WHAT TO WORK ON -
Your task is to reproduce exactly the lines that run from the beginning of the data through the line where "volume: 45 Å³/atom" appears.

*** GIVEN INFORMATION ***

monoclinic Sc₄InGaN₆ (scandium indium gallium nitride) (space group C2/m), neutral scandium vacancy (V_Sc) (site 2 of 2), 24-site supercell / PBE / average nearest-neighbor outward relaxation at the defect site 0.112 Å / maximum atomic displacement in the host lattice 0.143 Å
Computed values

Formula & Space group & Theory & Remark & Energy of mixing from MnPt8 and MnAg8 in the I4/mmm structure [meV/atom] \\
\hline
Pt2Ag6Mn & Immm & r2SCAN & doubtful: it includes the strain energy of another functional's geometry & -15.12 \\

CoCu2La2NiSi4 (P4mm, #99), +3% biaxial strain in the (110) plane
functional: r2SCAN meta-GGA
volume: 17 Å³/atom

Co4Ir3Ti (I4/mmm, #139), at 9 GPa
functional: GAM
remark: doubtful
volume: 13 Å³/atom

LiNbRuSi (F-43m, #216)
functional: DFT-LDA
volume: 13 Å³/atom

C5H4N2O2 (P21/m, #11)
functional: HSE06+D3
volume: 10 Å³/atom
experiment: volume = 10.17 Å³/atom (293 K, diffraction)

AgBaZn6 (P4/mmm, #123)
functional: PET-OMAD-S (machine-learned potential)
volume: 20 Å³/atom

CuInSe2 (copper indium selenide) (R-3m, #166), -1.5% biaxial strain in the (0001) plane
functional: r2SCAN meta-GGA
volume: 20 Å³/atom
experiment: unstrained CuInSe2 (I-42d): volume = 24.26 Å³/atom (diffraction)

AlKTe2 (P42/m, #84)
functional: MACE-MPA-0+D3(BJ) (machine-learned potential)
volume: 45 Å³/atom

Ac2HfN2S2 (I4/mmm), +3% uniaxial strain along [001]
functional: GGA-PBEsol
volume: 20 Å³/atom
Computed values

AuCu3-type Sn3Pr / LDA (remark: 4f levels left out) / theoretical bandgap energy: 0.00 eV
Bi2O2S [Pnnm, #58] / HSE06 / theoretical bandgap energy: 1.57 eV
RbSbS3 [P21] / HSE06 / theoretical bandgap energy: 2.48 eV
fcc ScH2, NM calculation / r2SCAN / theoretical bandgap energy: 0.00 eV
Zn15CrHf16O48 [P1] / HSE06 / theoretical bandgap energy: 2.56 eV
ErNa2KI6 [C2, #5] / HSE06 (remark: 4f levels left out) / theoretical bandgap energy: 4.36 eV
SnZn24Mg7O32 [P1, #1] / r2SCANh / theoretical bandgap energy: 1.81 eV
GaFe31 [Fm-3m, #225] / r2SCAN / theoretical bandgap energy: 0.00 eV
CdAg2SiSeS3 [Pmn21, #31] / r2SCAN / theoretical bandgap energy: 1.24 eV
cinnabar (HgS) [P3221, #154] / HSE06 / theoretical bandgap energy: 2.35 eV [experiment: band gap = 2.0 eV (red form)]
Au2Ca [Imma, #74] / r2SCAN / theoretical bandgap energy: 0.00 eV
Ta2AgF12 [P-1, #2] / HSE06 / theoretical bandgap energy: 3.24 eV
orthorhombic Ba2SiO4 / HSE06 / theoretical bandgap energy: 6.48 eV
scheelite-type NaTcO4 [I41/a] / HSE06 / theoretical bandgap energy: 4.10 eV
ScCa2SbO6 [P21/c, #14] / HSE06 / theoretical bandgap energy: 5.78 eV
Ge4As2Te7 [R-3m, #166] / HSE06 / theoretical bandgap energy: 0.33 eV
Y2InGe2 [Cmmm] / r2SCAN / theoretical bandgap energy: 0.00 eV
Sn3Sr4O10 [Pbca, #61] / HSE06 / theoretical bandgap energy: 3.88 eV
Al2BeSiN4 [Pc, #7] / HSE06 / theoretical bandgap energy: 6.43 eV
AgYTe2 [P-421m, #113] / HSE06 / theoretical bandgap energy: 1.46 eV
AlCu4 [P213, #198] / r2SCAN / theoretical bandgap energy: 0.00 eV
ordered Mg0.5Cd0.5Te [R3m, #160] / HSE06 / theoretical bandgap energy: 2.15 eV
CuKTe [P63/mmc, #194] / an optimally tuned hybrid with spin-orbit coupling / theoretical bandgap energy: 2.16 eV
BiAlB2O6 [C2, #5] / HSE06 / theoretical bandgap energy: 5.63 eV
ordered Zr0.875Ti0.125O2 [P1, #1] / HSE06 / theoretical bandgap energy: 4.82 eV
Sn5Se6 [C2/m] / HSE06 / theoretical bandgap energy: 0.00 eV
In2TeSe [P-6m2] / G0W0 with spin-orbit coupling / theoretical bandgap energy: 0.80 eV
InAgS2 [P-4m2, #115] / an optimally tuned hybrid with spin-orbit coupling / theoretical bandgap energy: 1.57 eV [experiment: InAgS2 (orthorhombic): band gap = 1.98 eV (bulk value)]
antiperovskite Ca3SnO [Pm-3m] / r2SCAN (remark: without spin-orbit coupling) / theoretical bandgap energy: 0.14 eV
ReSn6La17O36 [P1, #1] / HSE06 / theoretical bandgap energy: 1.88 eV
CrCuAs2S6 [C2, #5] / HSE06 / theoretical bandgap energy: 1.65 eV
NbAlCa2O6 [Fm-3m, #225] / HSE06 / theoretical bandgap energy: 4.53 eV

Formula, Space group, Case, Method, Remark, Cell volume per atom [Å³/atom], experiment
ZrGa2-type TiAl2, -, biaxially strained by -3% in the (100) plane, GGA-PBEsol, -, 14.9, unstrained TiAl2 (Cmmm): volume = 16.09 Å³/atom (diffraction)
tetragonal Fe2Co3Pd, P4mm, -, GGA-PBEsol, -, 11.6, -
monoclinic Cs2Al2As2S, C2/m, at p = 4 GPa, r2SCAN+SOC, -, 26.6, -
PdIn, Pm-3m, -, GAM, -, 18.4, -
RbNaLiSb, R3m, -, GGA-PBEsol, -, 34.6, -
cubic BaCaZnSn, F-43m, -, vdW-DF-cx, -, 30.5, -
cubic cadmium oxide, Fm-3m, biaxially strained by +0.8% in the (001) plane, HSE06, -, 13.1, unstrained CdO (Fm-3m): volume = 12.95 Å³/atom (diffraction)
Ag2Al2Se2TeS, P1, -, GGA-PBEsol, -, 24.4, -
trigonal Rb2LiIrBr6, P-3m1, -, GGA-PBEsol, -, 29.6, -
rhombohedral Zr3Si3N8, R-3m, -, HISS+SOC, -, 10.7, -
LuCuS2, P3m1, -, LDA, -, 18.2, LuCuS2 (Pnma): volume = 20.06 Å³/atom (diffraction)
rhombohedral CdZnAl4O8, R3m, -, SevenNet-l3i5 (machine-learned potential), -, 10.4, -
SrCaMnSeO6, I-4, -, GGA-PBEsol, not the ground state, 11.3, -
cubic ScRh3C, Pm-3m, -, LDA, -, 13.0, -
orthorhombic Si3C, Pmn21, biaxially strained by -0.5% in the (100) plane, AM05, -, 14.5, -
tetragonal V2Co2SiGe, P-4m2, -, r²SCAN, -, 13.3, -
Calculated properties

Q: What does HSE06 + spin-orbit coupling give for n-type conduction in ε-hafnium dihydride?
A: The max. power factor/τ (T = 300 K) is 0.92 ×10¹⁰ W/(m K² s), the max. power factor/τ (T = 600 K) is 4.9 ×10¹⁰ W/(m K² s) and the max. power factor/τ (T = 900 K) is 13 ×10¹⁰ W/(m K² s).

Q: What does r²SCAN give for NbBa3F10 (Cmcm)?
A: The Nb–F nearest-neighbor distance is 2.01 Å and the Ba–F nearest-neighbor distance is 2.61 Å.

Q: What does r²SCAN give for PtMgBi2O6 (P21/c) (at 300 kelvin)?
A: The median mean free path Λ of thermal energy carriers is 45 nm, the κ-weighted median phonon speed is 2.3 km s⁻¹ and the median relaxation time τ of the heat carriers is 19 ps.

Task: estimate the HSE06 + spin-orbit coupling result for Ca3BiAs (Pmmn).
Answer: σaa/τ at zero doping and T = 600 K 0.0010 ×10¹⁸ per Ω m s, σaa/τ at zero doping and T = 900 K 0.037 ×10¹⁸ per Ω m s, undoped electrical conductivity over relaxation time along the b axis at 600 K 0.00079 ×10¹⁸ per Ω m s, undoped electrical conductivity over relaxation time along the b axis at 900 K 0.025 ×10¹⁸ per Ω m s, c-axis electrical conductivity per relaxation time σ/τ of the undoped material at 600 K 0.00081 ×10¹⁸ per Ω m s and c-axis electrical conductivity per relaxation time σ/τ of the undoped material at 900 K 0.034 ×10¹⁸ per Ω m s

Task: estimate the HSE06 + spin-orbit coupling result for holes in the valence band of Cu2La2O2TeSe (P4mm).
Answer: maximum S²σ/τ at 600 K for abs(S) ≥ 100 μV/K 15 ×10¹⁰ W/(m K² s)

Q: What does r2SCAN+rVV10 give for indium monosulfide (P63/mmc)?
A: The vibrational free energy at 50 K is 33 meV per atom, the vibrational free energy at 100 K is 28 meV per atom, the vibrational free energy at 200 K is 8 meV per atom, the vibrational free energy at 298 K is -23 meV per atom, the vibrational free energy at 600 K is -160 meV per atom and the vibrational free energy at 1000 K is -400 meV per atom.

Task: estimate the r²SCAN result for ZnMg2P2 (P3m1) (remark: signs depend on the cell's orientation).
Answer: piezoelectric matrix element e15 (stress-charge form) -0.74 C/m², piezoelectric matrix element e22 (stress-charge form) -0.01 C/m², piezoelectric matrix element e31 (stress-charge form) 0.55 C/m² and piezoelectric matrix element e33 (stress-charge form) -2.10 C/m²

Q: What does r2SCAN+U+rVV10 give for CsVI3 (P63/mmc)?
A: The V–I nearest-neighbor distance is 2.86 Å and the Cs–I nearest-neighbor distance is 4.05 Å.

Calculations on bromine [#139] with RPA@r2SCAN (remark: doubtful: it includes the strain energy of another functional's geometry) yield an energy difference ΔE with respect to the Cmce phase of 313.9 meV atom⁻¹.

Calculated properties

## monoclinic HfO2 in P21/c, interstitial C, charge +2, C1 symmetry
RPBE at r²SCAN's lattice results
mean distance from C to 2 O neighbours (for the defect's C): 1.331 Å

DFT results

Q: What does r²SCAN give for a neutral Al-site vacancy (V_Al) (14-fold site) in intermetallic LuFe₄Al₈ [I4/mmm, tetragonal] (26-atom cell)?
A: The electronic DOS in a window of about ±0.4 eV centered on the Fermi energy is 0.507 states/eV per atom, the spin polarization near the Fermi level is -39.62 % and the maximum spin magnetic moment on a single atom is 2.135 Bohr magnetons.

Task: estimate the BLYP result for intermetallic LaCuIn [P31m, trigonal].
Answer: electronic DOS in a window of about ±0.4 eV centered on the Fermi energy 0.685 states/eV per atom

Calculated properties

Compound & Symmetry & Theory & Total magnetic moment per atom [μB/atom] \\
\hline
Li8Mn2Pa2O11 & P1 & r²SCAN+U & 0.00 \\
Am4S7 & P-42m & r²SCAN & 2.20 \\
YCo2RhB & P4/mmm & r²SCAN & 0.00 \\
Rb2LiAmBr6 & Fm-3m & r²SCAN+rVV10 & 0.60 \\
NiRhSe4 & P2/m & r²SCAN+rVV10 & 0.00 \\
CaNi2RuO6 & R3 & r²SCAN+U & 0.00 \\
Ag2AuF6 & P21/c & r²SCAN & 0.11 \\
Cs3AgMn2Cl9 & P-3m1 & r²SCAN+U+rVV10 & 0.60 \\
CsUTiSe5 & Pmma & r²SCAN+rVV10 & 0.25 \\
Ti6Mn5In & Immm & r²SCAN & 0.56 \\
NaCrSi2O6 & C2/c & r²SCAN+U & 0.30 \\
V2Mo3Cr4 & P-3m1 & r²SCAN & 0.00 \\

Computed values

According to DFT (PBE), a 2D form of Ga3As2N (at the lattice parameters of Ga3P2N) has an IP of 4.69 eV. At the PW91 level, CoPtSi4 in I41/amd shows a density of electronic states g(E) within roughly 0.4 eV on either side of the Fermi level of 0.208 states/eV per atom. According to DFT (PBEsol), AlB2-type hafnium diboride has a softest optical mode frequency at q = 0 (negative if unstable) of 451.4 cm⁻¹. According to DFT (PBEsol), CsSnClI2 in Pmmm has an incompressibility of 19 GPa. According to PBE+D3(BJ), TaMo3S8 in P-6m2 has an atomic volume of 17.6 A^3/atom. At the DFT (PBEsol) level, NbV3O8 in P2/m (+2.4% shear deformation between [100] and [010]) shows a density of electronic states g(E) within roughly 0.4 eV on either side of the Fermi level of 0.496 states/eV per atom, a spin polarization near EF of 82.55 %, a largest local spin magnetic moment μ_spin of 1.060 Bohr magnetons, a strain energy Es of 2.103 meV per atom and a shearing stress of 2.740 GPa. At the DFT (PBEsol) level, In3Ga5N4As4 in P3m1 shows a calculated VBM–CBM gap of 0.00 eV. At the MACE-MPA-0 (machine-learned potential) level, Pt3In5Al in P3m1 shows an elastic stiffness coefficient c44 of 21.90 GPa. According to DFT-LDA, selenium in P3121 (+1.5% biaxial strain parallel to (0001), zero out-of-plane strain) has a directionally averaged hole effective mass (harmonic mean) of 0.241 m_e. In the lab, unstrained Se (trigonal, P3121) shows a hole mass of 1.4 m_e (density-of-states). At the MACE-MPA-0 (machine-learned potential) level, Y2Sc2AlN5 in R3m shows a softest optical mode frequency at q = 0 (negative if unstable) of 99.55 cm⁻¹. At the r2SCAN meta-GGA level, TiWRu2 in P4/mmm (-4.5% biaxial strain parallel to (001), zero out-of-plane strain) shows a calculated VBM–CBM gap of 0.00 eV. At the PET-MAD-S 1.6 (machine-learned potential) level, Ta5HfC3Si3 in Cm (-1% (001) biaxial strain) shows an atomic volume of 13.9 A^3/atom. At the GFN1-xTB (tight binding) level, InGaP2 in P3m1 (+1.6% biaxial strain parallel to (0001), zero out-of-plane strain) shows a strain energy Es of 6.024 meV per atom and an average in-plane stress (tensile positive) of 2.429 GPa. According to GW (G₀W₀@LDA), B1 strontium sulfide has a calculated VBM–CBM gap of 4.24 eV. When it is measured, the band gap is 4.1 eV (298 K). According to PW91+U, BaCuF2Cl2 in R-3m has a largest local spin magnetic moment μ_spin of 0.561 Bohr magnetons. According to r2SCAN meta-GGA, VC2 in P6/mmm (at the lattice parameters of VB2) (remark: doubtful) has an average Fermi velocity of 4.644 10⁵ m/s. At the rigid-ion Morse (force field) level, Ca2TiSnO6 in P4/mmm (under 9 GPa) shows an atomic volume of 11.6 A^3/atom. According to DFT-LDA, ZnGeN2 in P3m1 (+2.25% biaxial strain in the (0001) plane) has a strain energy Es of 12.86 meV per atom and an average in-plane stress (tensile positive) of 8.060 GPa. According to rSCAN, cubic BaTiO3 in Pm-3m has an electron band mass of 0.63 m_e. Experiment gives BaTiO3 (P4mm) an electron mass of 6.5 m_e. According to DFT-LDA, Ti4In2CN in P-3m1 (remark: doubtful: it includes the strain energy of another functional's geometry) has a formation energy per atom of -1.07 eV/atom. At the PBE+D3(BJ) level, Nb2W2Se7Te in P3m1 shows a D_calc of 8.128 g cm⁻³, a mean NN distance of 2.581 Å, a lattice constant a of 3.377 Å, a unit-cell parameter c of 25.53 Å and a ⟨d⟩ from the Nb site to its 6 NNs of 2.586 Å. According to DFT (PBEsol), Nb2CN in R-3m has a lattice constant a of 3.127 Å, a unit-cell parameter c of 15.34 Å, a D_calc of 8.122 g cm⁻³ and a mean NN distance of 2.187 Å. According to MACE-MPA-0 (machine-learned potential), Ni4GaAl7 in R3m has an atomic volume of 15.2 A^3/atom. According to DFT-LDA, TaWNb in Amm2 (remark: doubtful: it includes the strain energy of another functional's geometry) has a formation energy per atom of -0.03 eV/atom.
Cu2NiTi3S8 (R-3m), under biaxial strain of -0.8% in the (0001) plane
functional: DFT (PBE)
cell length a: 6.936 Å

*** End of GIVEN INFORMATION ***

YOUR RESPONSE -
monoclinic Sc₄InGaN₆ (scandium indium gallium nitride) (space group C2/m), neutral scandium vacancy (V_Sc) (site 2 of 2), 24-site supercell / PBE / average nearest-neighbor outward relaxation at the defect site 0.112 Å / maximum atomic displacement in the host lattice 0.143 Å
Computed values

Formula & Space group & Theory & Remark & Energy of mixing from MnPt8 and MnAg8 in the I4/mmm structure [meV/atom] \\
\hline
Pt2Ag6Mn & Immm & r2SCAN & doubtful: it includes the strain energy of another functional's geometry & -15.12 \\

CoCu2La2NiSi4 (P4mm, #99), +3% biaxial strain in the (110) plane
functional: r2SCAN meta-GGA
volume: 17 Å³/atom

Co4Ir3Ti (I4/mmm, #139), at 9 GPa
functional: GAM
remark: doubtful
volume: 13 Å³/atom

LiNbRuSi (F-43m, #216)
functional: DFT-LDA
volume: 13 Å³/atom

C5H4N2O2 (P21/m, #11)
functional: HSE06+D3
volume: 10 Å³/atom
experiment: volume = 10.17 Å³/atom (293 K, diffraction)

AgBaZn6 (P4/mmm, #123)
functional: PET-OMAD-S (machine-learned potential)
volume: 20 Å³/atom

CuInSe2 (copper indium selenide) (R-3m, #166), -1.5% biaxial strain in the (0001) plane
functional: r2SCAN meta-GGA
volume: 20 Å³/atom
experiment: unstrained CuInSe2 (I-42d): volume = 24.26 Å³/atom (diffraction)

AlKTe2 (P42/m, #84)
functional: MACE-MPA-0+D3(BJ) (machine-learned potential)
volume: 45 Å³/atom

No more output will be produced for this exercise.